I do not hold a position of employment, directorship, or consultancy with the issuer.
I and/or others I advise hold a material investment in the issuer's securities.
Catalyst
- The company begins lapping its July 2, 2012, acquisition of Udi's in Q3, which should make comps tougher, and I believe the company is reaching saturation within the gluten-free niche.
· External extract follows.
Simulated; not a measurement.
{"formula": "SiGeON2", "space_group": "Cmc2_1", "property": "random alloy", "of": {"alloy": "(Si1-xGex)2ON2", "x": 0.5}, "method": {"name": "r²SCAN on a special quasirandom cell of 120 atoms, at 0 K and without the entropy of mixing; the gap is HSE06's without spin–orbit coupling, self-consistent on one k-point, plus what a dense mesh adds in the end members, and with degenerate band edges averaged", "program": "The DFT code, and icet 4.0 for the arrangement", "known_error": "In our tests on crystals other than halides to which it gave 4 to 6 eV, HSE06 missed 14 measured band gaps by 0.4 eV on average, nearly always too narrow, and 28 edges of absorption by as much, either way; in 15 alloys, mostly of tetrahedral semiconductors, its bowing was 0.2 eV off on average."}, "notes": ["The distances are means over each shared site's 4 nearest atoms."], "structure": {"cell": {"a": 9.106, "b": 5.628, "c": 4.986}, "sites": [[{"Si": 0.5, "Ge": 0.5}, "8b", 0.1757, 0.1529, 0], ["O", "4a", 0, 0.2274, 0.0673], ["N", "8b", 0.2129, 0.1262, 0.6529]], "relaxed_in": "r²SCAN", "starting_structure": "one between the relaxed Si2ON2 and Ge2ON2, both begun in the structure of Si2ON2, which is a measured one from the Crystallography Open Database"}, "values": {"band_gap_eV": 5.36, "band_gap_with_spin_orbit_eV": 5.36, "gap_type": "direct", "valence_top_at": "Γ", "conduction_bottom_at": "Γ", "bowing_at_this_x_eV": 0.89, "end_members_gaps_in_this_structure_eV": {"Si2ON2": 6.61, "Ge2ON2": 4.43}, "mixing_energy_meV_per_atom": 8.7, "interaction_parameter_eV_per_shared_site": 0.087, "formation_energy_eV_per_atom": -1.234, "density_g_per_cm3": 3.76, "volume_Å3_per_atom": 12.78, "volume_above_vegards_law_percent": -0.3, "mean_nearest_neighbour_distances_Å": {"Si–O": 1.63, "Si–N": 1.73, "Ge–O": 1.75, "Ge–N": 1.82}}, "ground_state": {"method": "r²SCAN", "program": "dft", "energy_above_hull_meV_per_atom": 56}, "notes_on_the_results": {"notes": ["The bowing is of the gap at Γ, which is 6.61 eV in Si2ON2 and 4.56 in Ge2ON2.", "Among measured and predicted phases the hull is of Ge3N4 (P6_3/m), Si2ON2 (Cmc2_1) and SiO2 (P3_221), and lies 47 meV per atom below the end members in this structure, from which the mixing energy is taken.", "The structure is the supercell's average, in Si2ON2's symmetry, and the atoms lie up to 0.28 Å from its sites. A learned potential took the relaxation's first steps, and DFT finished it.", "The formation energy is relative to diamond Si, diamond Ge, O₂ molecules and N₂ molecules.", "Another structure of this formula, one from the Materials Project in space group P2_1, lies 6 meV per atom below the crystal. That structure has a formation energy of −1.240 eV per atom and 12.8 Å³ per atom, and is listed with 10 atoms in its primitive cell. On its own mesh of k-points, that structure's gap is 4.5 eV in r²SCAN."]}, "run_times": {"this_property": ["r²SCAN single point, 7 runs (10 atoms): from 6 s (300 k-points) to 14 s (256 k-points) on 4 vCPUs, summing to 70 s.", "r²SCAN relaxation, 3 runs (10 atoms, 6 steps): from 10 s (48 k-points) to 13 s (72 k-points) on 4 vCPUs, summing to 34 s.", "r²SCAN relaxation (120 atoms, 2×2×2 k-mesh, 4 steps): 63 s on 16 vCPUs (AMD EPYC).", "r²SCAN single point with band energies, 7 runs (10 atoms): from 4 s (72 k-points, bands at 4 k-points) to 13 s (72 k-points, bands at 84 k-points) on 4 vCPUs (AMD EPYC), summing to 50 s.", "r²SCAN single point with band energies (120 atoms, 1 k-point, bands at 6 k-points): 34 s on 16 vCPUs (AMD EPYC).", "The learned potential PET-MAD, first guess at the structure, which DFT may not use (10 atoms): 11 s on 4 vCPUs (AMD EPYC).", "The learned potential PET-MAD, relaxations of the shaken end members, with the choice of their supercell (120 atoms): 81 s on 4 vCPUs (AMD EPYC).", "HSE06 single point with band energies, 4 runs (10 atoms, bands at 3 k-points): from 13 s (60 k-points) to 24 s (12 k-points) on 16 vCPUs, summing to 73 s.", "icet and the learned potential PET-MAD, search for a special quasirandom structure, and its relaxation to start DFT from (120 atoms): 75 s on 4 vCPUs (AMD EPYC).", "r²SCAN+SOC single point with band energies, 2 runs (10 atoms, 12 k-points, bands at 3 k-points): 8 to 14 s each on 4 vCPUs (AMD EPYC).", "HSE06 single point with unfolded bands (120 atoms, 1 k-point, bands at 3 k-points): 20 min on 16 vCPUs (AMD EPYC).", "Together these used 6.6 vCPU-hours.", "Its runs, timed or not, include those on its pure end members."]}}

The combined gluten-free brands (Glutino and Udi's) averaged 18.2 items at retail through 2Q (which management hopes to push to 20 by the end of the year), but my conversations with retailer purchasing managers suggest opportunity for expansion of gluten-free shelf space is limited. "Prescience Point" (whatever it is) published a short report on Seeking Alpha just prior to BDBD's Q1 earnings release in mid-February, which sent the stock spiraling down 35%. The report was overtly over-the-top and mostly garbage, but the reaction suggests the hands in this stock on the long side are very weak.
- The Gluten-free diet (for non-Celiac sufferers) goes the way of Atkins, South Beach, low-fat, liquids/shakes, paleo, etc.